/or/ distinctions and more
Laurence Horn
laurence.horn at YALE.EDU
Thu Apr 13 17:48:44 UTC 2000
At 11:14 AM -0400 4/13/00, Beverly Flanigan wrote:
>But what
>about 'sorry'? It used to rhyme with 'sore' for me but doesn't now (except
>in the idiom "a sorry mess"), though it still does (I think) for my
>Minnesota family. Come to think of it, it may now be [sari] for my brother
>too. Kid words which are also very high-frequency in adult discourse may
>be more susceptible to change, I suspect--any thoughts on this? A complex
>picture indeed!
>
I grew up with the New Yorker's [ar] for all of these (that is, low
relatively back unrounded, as in CAR), but when I went to college in
upstate New Yorker, I became self-conscious enough to adapt to the
indigenous [or] (as in SORE, with open o/backward c) in such words as
"forest", "moral", "orange", "Oregon", and especially "corridor"--after my
KAH-r at -dor pronunciation got mocked once too often for my comfort.
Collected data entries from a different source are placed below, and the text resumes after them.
Calculated properties

At the r2SCAN with half a core hole level, an O atom (of a hydroxyl; neighbours In at 2.10 Å (which has 6 O), In at 2.20 Å (6 O), In at 2.27 Å (6 O); H at 1.037 Å; 1.04 Å from the defect) at interstitial H (charge +1; as a hydroxyl; nearest metals In at 2.5 Å, In at 2.6 Å, In at 2.8 Å, In at 2.9 Å and In at 2.9 Å) in amorphous multicomponent oxide with In, Ga and Zn cations in a mole ratio of 10:1:1 (1 eV broadening, energy scale calibrated to ZnO's measured peak) (remark: not checked against measurements; a learned potential made the glass; the structure isn't a minimum in HSE06; includes a lasting rearrangement of the glass) shows an O K-edge absorption cross section at the 1st of 2 peaks of 0.62 Mb and an oxygen K-edge photoabsorption cross section at peak 2 of 2 of 1.52 Mb. According to r2SCAN with a full core hole, an O atom (neighbours Zn at 1.91 Å (which has 4 O), Zn at 1.97 Å (4 O), In at 2.11 Å (6 O)) in amorphous InGaZnO4 of low density (5.24 g/cm³) (defect-free, quenched sample 3, 1 eV broadening, energy scale calibrated to ZnO's measured peak) (remark: not checked against measurements; a learned potential made the glass) has an O K-edge absorption cross section at the 1st of 2 peaks of 0.97 Mb and an oxygen K-edge photoabsorption cross section at peak 2 of 2 of 0.83 Mb. At the r2SCAN with half a core hole level, an O atom (neighbours Ga at 1.89 Å (which has 4 O), Zn at 1.97 Å (4 O), Zn at 2.06 Å (4 O), In at 2.15 Å (5 O)) in amorphous multicomponent oxide with In, Ga and Zn cations in a mole ratio of 1:2:1 (defect-free, quenched sample 2, 1 eV broadening, energy scale calibrated to ZnO's measured peak) (remark: not checked against measurements; a learned potential made the glass) shows an O K-edge absorption cross section at the 1st of 2 peaks of 1.01 Mb and an oxygen K-edge photoabsorption cross section at peak 2 of 2 of 1.28 Mb. According to r2SCAN with half a core hole, an O atom (neighbours Zn at 1.90 Å (which has 4 O), In at 2.04 Å (6 O), Zn at 2.12 Å (4 O), In at 2.24 Å (6 O)) in amorphous multicomponent oxide with In, Ga and Zn cations in a mole ratio of 5:1:6 (defect-free, quenched sample 4, 1 eV broadening, energy scale calibrated to ZnO's measured peak) (remark: not checked against measurements; a learned potential made the glass) has an O K-edge absorption cross section at the 1st of 2 peaks of 1.08 Mb and an oxygen K-edge photoabsorption cross section at peak 2 of 2 of 0.91 Mb. According to r2SCAN with half a core hole, an O atom (neighbours Ga at 1.86 Å (which has 4 O), Zn at 1.96 Å (4 O), In at 2.08 Å (6 O)) in amorphous In-Ga-Zn oxide (In:Ga:Zn = 1:1:2) (defect-free, quenched sample 4, rearranged to a lower form, 1 eV broadening, energy scale calibrated to ZnO's measured peak) (remark: not checked against measurements; a learned potential made the glass) has an O K-edge absorption cross section at the 1st of 2 peaks of 1.11 Mb and an oxygen K-edge photoabsorption cross section at peak 2 of 2 of 0.67 Mb. At the r2SCAN with a full core hole level, an O atom (neighbours Zn at 1.96 Å (which has 4 O), In at 2.15 Å (5 O), In at 2.16 Å (6 O), In at 2.25 Å (6 O)) in amorphous In-Ga-Zn oxide (In:Ga:Zn = 2:1:2) (defect-free, quenched sample 4, 1 eV broadening, energy scale calibrated to ZnO's measured peak) (remark: not checked against measurements; a learned potential made the glass) shows an O K-edge absorption cross section at the 1st of 2 peaks of 0.87 Mb and an oxygen K-edge photoabsorption cross section at peak 2 of 2 of 0.86 Mb. According to r2SCAN with a full core hole, an O atom (neighbours Zn at 1.89 Å (which has 3 O), Zn at 2.05 Å (5 O), Zn at 2.06 Å (4 O), Zn at 2.15 Å (4 O); 2.86 Å from the defect) at an O vacancy (charge 0; the missing O was bonded to 4 Zn; nearest metals Zn at 1.7 Å, Zn at 1.8 Å, Zn at 2.0 Å, Zn at 2.1 Å and Zn at 2.8 Å) in amorphous multicomponent oxide with In, Ga and Zn cations in a mole ratio of 1:1:4 (1 eV broadening, energy scale calibrated to ZnO's measured peak) (remark: not checked against measurements; a learned potential made the glass) has an O K-edge absorption cross section at the 1st of 4 peaks of 1.02 Mb, an oxygen K-edge photoabsorption cross section at peak 2 of 4 of 0.75 Mb, an O K-edge XAS peak height (absolute cross section, 3rd of 4 peaks) of 0.69 Mb and a σ_abs at the 4th of 4 O K-edge maxima of 0.46 Mb. At the LAK with a full core hole on r2SCAN geometries level, the mean spectrum of 8 random O atoms in amorphous multicomponent oxide with In, Ga and Zn cations in a mole ratio of 1:3:6 (defect-free, quenched sample 3, 1 eV broadening, energy scale calibrated to ZnO's measured peak) (remark: not checked against measurements; a learned potential made the glass) shows an O K-edge absorption cross section at the 1st of 2 peaks of 1.09 Mb and an oxygen K-edge photoabsorption cross section at peak 2 of 2 of 0.82 Mb.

First-principles data

AM05 gives CO2 in P6222 (at 6 GPa) an electron effective mass m* of 1.14 m_0.
PBEsol gives HgCd2MgTe4 in Pm (uniaxially strained by -0.75% along [010]) an electron effective mass m* of 0.06 m_0.
PBEsol predicts that Zn2HgCdS4 in P3m1 has an electron effective mass m* of 0.11 m_0.
PBEsol gives PbMgSb4O12 in P-31m an electron effective mass m* of 0.36 m_0.
PBEsol predicts that Lu2MgO4 in I4/mmm (with the lattice vectors of MgSc2O4) has an electron effective mass m* of 0.36 m_0.
PBEsol gives ZnWO4 in P2/c (+1% biaxial strain in the (001) plane) an electron effective mass m* of 1.19 m_0.
revTPSS gives Sn2CaBaO6 in P4/mmm (with the lattice vectors of BaPbSn2O6) an electron effective mass m* of 0.18 m_0.
r2SCAN gives HfGeO4 in I-4m2 an electron effective mass m* of 0.52 m_0.
PBEsol predicts that NbScSr2O6 in P4/mmm (remark: doubtful) has an electron effective mass m* of 0.42 m_0.
r2SCAN gives CsKH6SnO6 in R3 an electron effective mass m* of 0.43 m_0.
rev-vdW-DF2 predicts that SbAlO3 in P4mm (on the lattice of SbFeO3) has an electron effective mass m* of 0.34 m_0.
GFN1-xTB (tight binding) gives 14H-SiC an electron effective mass m* of 0.62 m_0. Experimentally, SiC (α, P63mc) has an electron mass of 0.6 m_e (averaged effective mass).
PBE gives rock-salt GaN in Fm-3m an electron effective mass m* of 0.22 m_0. Experimentally, GaN (wurtzite, P63mc) has an electron mass of 0.2 m_e (at band edge).
r2SCAN+rVV10 gives ZrHf3O8 in Amm2 (uniaxially strained by +0.8% along [100]) an electron effective mass m* of 0.90 m_0.
TPSS gives SnSiO4 in Imm2 an electron effective mass m* of 0.74 m_0.
PBEsol predicts that Zr3Hf2O10 in I4/mmm (under biaxial strain of +3.6% in the (001) plane, other dimensions fixed) has an electron effective mass m* of 0.83 m_0.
When monoclinic P21/c Hf0.5Zr0.5O2 doped with 6.25% Ce on the cation sites (εxx = εyy = +3% referred to the polar phase's (001) plane, this phase's own lowest-energy orientation, one SQS realization, Hf15Zr15Ce2O64) is calculated with r2SCAN+rVV10 (remark: not checked against measurements), the mean static relative permittivity at constant strain is 19.8, the strain-clamped static permittivity along the film normal, with both the long axis and the twofold axis in the plane of the film is 21.8, the ⟨ε∞⟩ is 4.83, the smallest principal component of the clamped static dielectric tensor is 16.9, the intermediate principal low-frequency dielectric constant at constant strain, ionic plus electronic is 20.6 and the largest principal low-frequency dielectric constant, clamped (fixed strain) is 21.9.
When S on C's site in C (Fd-3m) (charge +2, no free-carrier scattering, 1e20 defects/cm³) is calculated with HSE06 (partly with r2SCAN force constants) + T-matrix and Boltzmann transport (remark: the same calculation in r2SCAN missed its lab check on dopants that give free carriers; from a small supercell, whose images affect the defect strongly), the phonon thermal conductivity at 300 K with the defect's mass mismatch but unchanged force constants is 1070 W m-1 K-1 and the LTC at 300 K with the defect modelled solely by changes in interatomic force constants is 1820 W m-1 K-1.
We ran PBE0-D3(BJ) on the gas-phase reaction ZrI4 + HF → ZrFI3 + HI and found that its absolute value of the TS imaginary frequency is 635 cm^-1, its F-H distance of the breaking bond at the TS is 1.258 Å, its Zr-I distance of the breaking bond at the TS is 3.102 Å, its dTS(I-H), forming bond is 1.804 Å and its dTS(Zr-F), forming bond is 2.059 Å.
We ran r2SCAN + T-matrix and Boltzmann transport on Li on Hf's site in monoclinic HfO2 (P21/c) (charge -3, no free-carrier scattering, 1e20 defects/cm³, averaged over directions) (remark: this method missed its lab check on dopants that give free carriers; the host's anharmonic force constants fit less well than usual; rough, as an atom is too loosely held to be harmonic) and found that its phonon thermal conductivity at 300 K with the defect's mass mismatch but unchanged force constants is 12.1 W m-1 K-1.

I
mostly still use the SORE vowel for these words (although it's somewhat
variable), but I don't think I ever switched over on "sorry". I'm not sure
what determined this, other than the shibboleth status of "corridor" and,
to a lesser extent, "orange". Anyway, it's interesting that others might
have shifted in the opposite (or-->ar) direction.